The “three newcomers” in Susan Hartman’s intimate, powerful new book are Sadia, an outspoken, effervescent high-school student from Somalia; Mersiha, a talented, ambitious chef from Bosnia; and Ali, a reserved, devout translator from Iraq. They have made their arduous way to the “dying American town” of Utica, New York, which became “a refugee magnet by accident” in the 1970s, when a local resident partnered with Catholic Charities in nearby Syracuse to resettle hundreds of Amerasians from Vietnam.
First and foremost, City of Refugees reminds us how important small and mid-size cities are to the American fabric and future. When it comes to twenty-first-century industry and assimilation, L.A. and New York—nations unto themselves, really—have their role to play. Places like Utica—Dayton, Buffalo, Youngstown—have a different, though no less essential, job to do.
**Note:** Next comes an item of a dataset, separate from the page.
0.1 of the way from R to T: -1.64 -1.64 -1.50 -1.50 -0.79 -0.79 -0.36 -0.36 4.74 4.74 5.39 5.39 5.77 5.77 5.83 5.83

Hartman’s portraits are extraordinary, at times poignant, at other times unsettling or shocking, since her subjects carry with them immense traumas. At fourteen, Sadia’s mother was “fleeing civil war, running toward the Kenyan border…two months pregnant.” Mersiha’s husband, meanwhile, felt it was merely “a question of time before (I was) killed,” following the 1995 slaughter of thousands at Srebrenica. And Ali’s translation work for the U.S. military once earned him a menacing note tucked into an envelope containing “two AK-47 slim-tipped bullets.”
These refugees bear painful baggage, but they also bring the kind of energy and ingenuity earlier immigrants drew upon to make Utica a vibrant industrial town in the 1950s, when the population rose to around 100,000. But then industries began to downsize or collapse. “We started to hear about dads being laid off,” recalls prominent public-opinion pollster John Zogby, the Utica-born son of a Lebanese immigrant. By the 2000s, the city’s population had dwindled to 60,000, with immigrant “newcomers mak[ing] up about a quarter of Utica’s population,” according to Hartman.
What can Utica—and the “life” that Mersiha, Sadia, and Ali breathe into it—teach us in our jittery, post-industrial age? City of Refugees is more a human portrait than a policy paper. Still, there are clear indications that local governments can and should cultivate immigrant contributions—an eminently sensible suggestion, though one complicated by America’s acute case of immigration schizophrenia. On the one hand, we lionize the hardworking immigrants trying to achieve the American Dream; on the other, they’re reviled as a drain on public resources.
The sight of Sadia and nearly twenty Somali Bantu relatives living under one publicly-subsidized roof, or newly-arrived Muslims converting an old Methodist church into a “soaring mosque” might personify the American Dream for some. But it scares the star-spangled pants off others. “Every refugee,” Hartman writes, “accesses public assistance,” and is also given a furnished apartment, thanks to federal and state money overseen by a local nonprofit. This is easy fodder for xenophobes, and we don’t hear much about such challenges in City of Refugees.